Modify csv-files with awk

elRonaldo · August 14, 2018, 5:31am

Hello everyone!

I have thousands of csv files I have to import into a Database table. As usually the files aren't perfect. For example they have a different number of columns and some weird columns.

The second problem is, that I have to add 3 parts of the filename into 3 rows in the table. The manufacturer, filetype and the date/time are only in the filename and not in the columns in the file itself.

The filename looks like:
Manufacturer1_FiletypeA_20180502120102.csv
Manufacturer2_FiletypeA_20180502140537.csv
Manufacturer3_FiletypeB_20180501010424.csv

And the data like:

abcd; XXXX; 1234; XXXX; XXXX; 43563; abcde; XXXX; XXXX; 
cdef; XXXX, 4354; XXXX; XXXX; 43244; cdefg; XXXX;

where XXXX stands for useless data I don't need.

What I have at the moment.
a script to select only the needed columns (awkScript):

 
#!/usr/bin/awk -f 
BEGIN {FS = ";"; OFS = ";"; ORS = "\n"} 
{print $1,$2,$7,$28,$29,$33,$34,$38,$39,$44,$45}

And a code that edits one file at the time and moves it to a new place. From the new place I can import the file into the database.

 
hdfs dfs -cat {remoteHdfsDir}/{file} | awk -f {awkScript} | sed 's/\r//' | sed '$d' | hdfs dfs -put - {hdfsWorkDir}/{file}

The two sed commands are needed because the files are from windows.
I use a python script to loop through the files, something like

for file in filelist: 
         run script 
         split filename
import file into database and add columns manufacturer, filetype and date/time from filename

Because there are thousands of files, I need to add the 3 parts of the filename into the csv files and merge them to one file.

Anyone has an idea, how I could add the filename etc. to 3 columns in the file in my script?
And has anyone an idea, how I could put the files together to one (several) file(s)?

RudiC · August 14, 2018, 8:47am

Please show how and where the respective filename part should be added. What does "merge them to one file" mean - ALL input files resulting in one big output file? And, I don't know anythig about that hdfs dfs command - is that really necessary?

elRonaldo · August 14, 2018, 9:56am

Thank you RudiC for your response.

elronaldo:

The filename looks like:
Manufacturer1_FiletypeA_20180502120102.csv
Manufacturer2_FiletypeA_20180502140537.csv
Manufacturer3_FiletypeB_20180501010424.csv

And the data like:
abcd; XXXX; 1234; XXXX; XXXX; 43563; abcde; XXXX; XXXX; 
cdef; XXXX, 4354; XXXX; XXXX; 43244; cdefg; XXXX;
 
where XXXX stands for useless data I don't need.

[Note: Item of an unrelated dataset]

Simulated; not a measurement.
{"subject": "Diffusion of the Co vacancy along the coincidence interface of B20 CoSi(001) with bcc Ta(110)", "series": ["Vacancies, alone or with a guest, diffusing along the coincidence interface of B20 CoSi(001) with bcc Ta(110), in which the moving element changes", "Diffusion of the Co vacancy along interfaces of CoSi (B20), in which the liner or cap changes"], "method": "Plane-wave PAW r²SCAN, at a cutoff of 510 eV, with no spin–orbit coupling, zero-point energy, tunnelling or entropy. The periodic cell has 204 sites and one defect, 8.8 Å from its images. Its size is fixed, as are the atoms at its second interface, 13.6 Å away through the CoSi and 9.3 Å on the other side. The perfect crystal's cell has 128 sites, and meshes that are about as dense. A learned potential proposed the defect's forms and the hops between them, some of several atoms at once, from 4.5 Å into the CoSi, where heights are negative, to 1.0 Å beyond the interface. An optimiser of ours then relaxed on r²SCAN's forces the forms that might be lowest, and the forms and saddles of the lowest routes, aiming at 0.03 eV/Å, on 3 k-points and with a Gaussian smearing of 0.25 eV. Those runs had no spin. Hops in which atoms pass from site to site in a ring round the cell, or that take an antisite about half its width from the rest of the defect, were left out. Further points along each relaxed hop show that it joins its ends, but no frequencies were calculated. Each energy is a single point on 22 k-points, with a search for lower electronic states, extrapolated from a smearing of 0.15 eV. There the program solves a few k-points and interpolates to the rest, and the search's trials take a coarser mesh. The other methods are such single points on r²SCAN's deciding structures, on 22 k-points, scaled to their own volume of CoSi: PBEsol (390 eV, lengths × 1.0007) and RPBE (390 eV, lengths × 1.0174). Lengths, charges and moments are r²SCAN's. A route is a chain of hops that carries the defect on without end, at least partly along the named direction, and its migration barrier is its highest point over that defect's lowest form. Either element could hop into the vacancy, making antisites near it (up to three in the search's starts), so the defect is any such group that lacks one Co atom, and it travels whole. Routes that need a second vacancy are left out. The clean interface has the crystal's composition, and a strongly bound defect may mean that a real one doesn't. Each migration barrier counts from the lowest state in its own cell, so where the interface binds the mover it can have a higher one than the crystal and still carry more.", "known_errors": "In random cases without a gap, a second search, twice as hard and on another potential, changed the easiest direction's value by 0.03 eV on average (2% of the mean value), and by over 0.1 eV in 4 of 30, and the other direction's by 0.02 eV on average (1% of the mean value), and by over 0.1 eV in 3 of 30. In tests, mostly of metals' grain boundaries, a cell of about twice the area changed the easiest direction's value by 0.14 eV on average (8% of the mean value), and by over 0.1 eV in 5 of 9, and the other direction's by 0.11 eV on average (5% of the mean value), and by over 0.1 eV in 2 of 9. One ordered boundary or interface at 0 K isn't a real one, which is more disordered and has many routes.", "lab_check": "This sort missed its lab check, of activation energies along wires' interfaces. We had no value for 1 more. Differences between liners or caps were off by 0.38 eV, or 107% of their measured size. Real liners and caps are often amorphous, and ours are crystals.", "clean_interface": {"method": "r²SCAN", "surface_cells_of_wire_and_partner": [6, 15], "angle_between_their_shortest_lattice_vectors_deg": 1.0, "wire_strain_percent": 0, "partner_principal_strains_percent": [2.7, -3.2], "wire_thickness_A": 13.6, "partner_thickness_A": 9.3, "wire_atoms_in_a_full_layer": 24, "wire_atoms_added_at_the_interface": 0, "wires_outer_layers": [{"atoms": 24, "spacing_from_the_partners_first_layer_A": 2.4}], "pairs_across_the_interface": {"Co-Ta": {"shortest_A": 2.35, "within_3.55_A": {"pairs_per_nm2":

The columns in the new file should look like this

 abcd; 1234; 43563; abcde; Manufacturer1; FiletypeA; 20180502120102
 cdef; 4354; 43244; cdefg; Manufacturer1; FiletypeA; 20180502120102

I have a few hundred files every day. They aren't huge so it would be good to merge them to one big file. So I need to connect to the DB only once and not a few hundred times.

Yes, the hdfs dfs is necessary because the files are on a Hadoop cluster.

RudiC · August 14, 2018, 10:27am

That is unfortunate as cat ting a file into a pipe and then reading it from stdin loses its file name, making it impossible to add its parts to the csv output file.
In a normal *nix setup, I'd propose something like (untested!)

awk '
BEGIN   {FS = OFS = ";"} 

LAST    {print LAST, FNMOD
        }
 
        {sub (/\r/, "")
         LAST = sprintf ("%s; %s; %s; %s", $1, $3, $6, $7)
         FNMOD = FILENAME
         gsub (/_/, "; ", FNMOD)
         sub (/.csv$/, "", FNMOD)
        } 
' *.csv

elRonaldo · August 14, 2018, 1:22pm

Thank you RudiC. I'm going to try this tomorrow.

RudiC · August 14, 2018, 3:06pm

If nobody in here has a brilliant proposal on how to deal with hdfs , you could copy the files to a local disk / temp directory, and then run above. If reading from a directory different from your current working directory, additional processing of the FILENAME might be necessary.

elRonaldo · August 15, 2018, 1:47am

Ok thank you. It looks like there is (at the moment) no easy solution.
I have to solve it in my python script and save the files in a temp directory.